Tupac of Arabia:  Rap and Revolution in the Middle East
Transcript Title: Refugees Middle East Perf LAB
Course Number: MM302

In this course we will look at the refugee experience inthe Middle East and begin to unravel notions of home and citizenship.  We will explore literary texts, news articles, first-hand accounts and found objects to begin to examine and represent what we learn through arts-based research and devised performance practices.  In addition to a range of materials and textual sources, we may also use video, photography, interactive digital media and sound to enrich and intensify our exploration of contemporary issues surrounding the refugee experience.


Amy Armenia

Taking Care of Others:  Children & Elders
Transcript Title: Taking Care of Others:  Children & Elders
Course Number: MM304

Everyone needs care at some point.  How do we, as individuals and as a larger society, make sure we can provide care to those who need it, and meet the needs of caregivers?
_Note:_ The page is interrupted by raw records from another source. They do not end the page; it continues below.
Calculated properties

RbLiMoO4 (space group P63)
functional: DFT-HSE06
computed minimum vertical gap between the valence and conduction bands: 6.09 eV
computed band gap in the presence of spin-orbit coupling: 6.05 eV

ZnInAlS4 (space group P3m1), no spin
functional: DFT-r2SCAN
E_f: -0.93 eV per atom

MnCo₃Ge₂ (space group P3̄m1), double counting: fixed, bands: r2scan, kelvin: 600
functional: r2SCAN+DMFT at 600 K with a fixed double counting, paramagnetic
charge gap of the paramagnetic DMFT solution: 0.0 eV
DMFT long-time local moment along one axis in the paramagnetic state, maximum over sites: 3.30 Bohr magnetons
largest DMFT instantaneous on-site magnetic moment (z component): 3.50 Bohr magnetons

IrCu₃ (space group R3̄m)
functional: the RPA on formation and cohesion (on r2SCAN's orbitals)
random-phase-approximation (RPA) formation energy: 0.05 eV per atom
RPA cohesive energy: 4.20 eV per atom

Calculated properties

crystal & symmetry & system & functional & result \\
\hline
RuYGe$_3$ & #107 & - & PET-MAD-S 1.6 (machine-learned potential) & single-crystal elastic constant C44 32.85 GPa; Poisson's ratio (Voigt–Reuss–Hill average) 0.357; polycrystalline longitudinal sound velocity 4.459 km/s; transverse sound velocity v$_t$ of the polycrystalline aggregate 2.104 km/s; Debye temperature from elastic constants 264.7 K \\
Zn$_5$HgS$_4$Te$_2$ & #146 & - & PET-OMAD-S (machine-learned potential) & G$_{Hill}$ 25.75 GPa; Hill-averaged Young's modulus 67.78 GPa; single-crystal elastic constant C11 98.50 GPa; single-crystal elastic constant C12 46.44 GPa; single-crystal elastic constant C13 37.32 GPa; single-crystal elastic constant C33 114.4 GPa \\
Sb2SeSTe & Cc & - & DFT (r2SCAN) & frequency of the lowest Γ-point optical mode (negative values denote imaginary frequencies) 28.81 cm^-1 \\
SnMgN$_2$ & #122 & - & DFT-PBEsol & cell volume per atom 13.9 Å³ per atom \\
Mo$_5$Nb$_3$ & #69 & - & DFT-PBEsol & frequency of the lowest Γ-point optical mode (negative values denote imaginary frequencies) 159.6 cm^-1; electron-phonon coupling parameter 0.270; electron MFP at 300 K 17.20 nm \\
GaZnRhIr & #216 & -3% biaxial strain parallel to (110) & r²SCAN+SOC & cell volume per atom 13.0 Å³ per atom \\
GaHgBr$_4$ & #2 & at a pressure of 1.5 GPa & r²SCAN+D3(BJ) & frequency of the lowest Γ-point optical mode (negative values denote imaginary frequencies) 24.34 cm^-1 \\
Ga$_2$Ag$_2$GeO$_6$ & #12 & - & B3LYP & calculated band gap E$_g$ 2.66 eV \\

Simulation summary

[BLYP] PtF4 (space group I41md): formation energy from the elements = -1.5 eV per atom; vs observed: PtF4 (Fdd2): formation enthalpy -1.412 eV per atom (at 298 K, by solution calorimetry)
[r²SCAN] monoclinic InGa₂PAs₂ (space group Cm, no. 8), neutral phosphorus vacancy, supercell size: 36 atoms: average outward relaxation of the first-neighbor shell around the defect = -0.160 Å, maximum displacement of a host atom from its unrelaxed position = 0.888 Å
[r²SCAN] tetragonal ordered LaP₀.₅As₀.₅ (space group P4/mmm, no. 123), neutral arsenic vacancy, supercell size: 32 atoms: density of electronic states g(E) within roughly 0.4 eV on either side of the Fermi level = 0.265 states/eV per atom
[HSE] Ca3In4O9 (space group R32): average volume per atom = 14 A^3/atom
[r²SCAN] rhombohedral MgCd₅Te₆ (space group R3, no. 146), neutral native tellurium interstitial, supercell size: 24 atoms: maximum displacement of a host atom from its unrelaxed position = 1.686 Å
[r2SCAN+SOC] orthorhombic ordered V₇W₀.₅Mo₀.₅ (space group Cmmm, no. 65), neutral vanadium vacancy (site 5 of 6), supercell size: 32 atoms: density of electronic states g(E) within roughly 0.4 eV on either side of the Fermi level = 1.385 states/eV per atom
[LDA] face-centered tetragonal In, gallium substitutional, 1-in-32 replacement: density of electronic states g(E) within roughly 0.4 eV on either side of the Fermi level = 0.419 states/eV per atom
[HSE] tetragonal Ta₃W₄Cr (space group P4/mmm, no. 123), molybdenum atom occupying a tungsten lattice site (14-fold site), 1-in-16 replacement: substitution energy E_sub = 0.0 eV
[HSE] Zr4CuC2N (space group R-3m), neutral C-on-N antisite, 32-atom cell, from the pure elements (remark: doubtful: it includes the strain energy of another functional's geometry): E_form = 1.6 eV
[SCAN+rVV10] tetragonal CuAl₂O₄ (space group I4₁/amd, no. 141), selenium atom occupying a copper lattice site, 1-in-4 replacement (remark: doubtful: it includes the strain energy of another functional's geometry): substitution energy E_sub = 2.5 eV
[r2SCAN+rVV10] tetragonal RhIn₂ (space group P4/mmm, no. 123), cobalt atom occupying a rhodium lattice site, 1-in-8 replacement: density of electronic states g(E) within roughly 0.4 eV on either side of the Fermi level = 0.479 states/eV per atom
[vdW-DF-C09] monoclinic Sr₂SCl₂ (space group C2/m, no. 12): calculated band gap Eg = 3.8 eV
[r²SCAN] TaAu5 (space group P4/mmm), neutral Au vacancy (site 2 of 3), 24-atom cell: average outward relaxation of the first-neighbor shell around the defect = -0.033 Å, maximum displacement of a host atom from its unrelaxed position = 0.070 Å
[GGA-PBEsol] tetragonal HfNb₂VC₄(100) slab (space group I4/mmm, no. 139), 11.1 Å thick film: electron work function = 3.7 eV
[BEEF-vdW] rhombohedral Zr₃N₄ (space group R3̄m, no. 166), neutral zirconium vacancy (6-fold site), 28-atom supercell, N-rich conditions (remark: doubtful: it includes the strain energy of another functional's geometry): E_form = 6.2 eV
[GGA-PBEsol] trigonal Cu₃Al₂GaTe₆ (space group P31m, no. 157): average volume per atom = 27 A^3/atom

In this class, we will use psychological and sociological perspectives to think and innovate about care and care systems for children and elders.  Community Engagement class.


Jie Yu

Mystery of Time
Transcript Title: Mystery of Time
Course Number: MM305

This course tries to unravel the mystery of time, especially the tension between time and being, from the multiple perspectives of history, philosophy, science, culture, literature, and education. While our human existence is time oriented from birth to death, time is also a human creation, especially measured time, which “runs” both schooling and society. The course critically explores how time has been framed, conceptualized, acculturated, and influenced us with the hope to develop new and more creative and transformative ways to think of, live and even bend time.

300- LEVEL

Jana Mathews

Pawn Stars: Material Culture
Transcript Title:  Pawn Stars: Material Culture
Course Number: MM306

Our relationship with material objects is vexed. On one hand, we’ve been conditioned to see physical objects as temporary (“you can’t take it with you”); dangerous (“the things you own end up owning you”); and secondary in importance to the non-material (“the best things in life are free”). At the same time, studies have shown that we like stuff. A lot. This course mobilizes a suite of disciplinary lenses to take a close look at the relationship between people and objects over time and space, focusing particularly on the way that material culture works to shape and define conceptions of individual, communal and national identity. Topics include the secret histories of everyday objects; the psychology of collecting, hoarding and compulsive decluttering; the politics of display and dilemmas of classification; the economics of ritualistic consumption and thoughtless disposal; and the anatomy of mementos and souvenirs and inevitable “death of things.”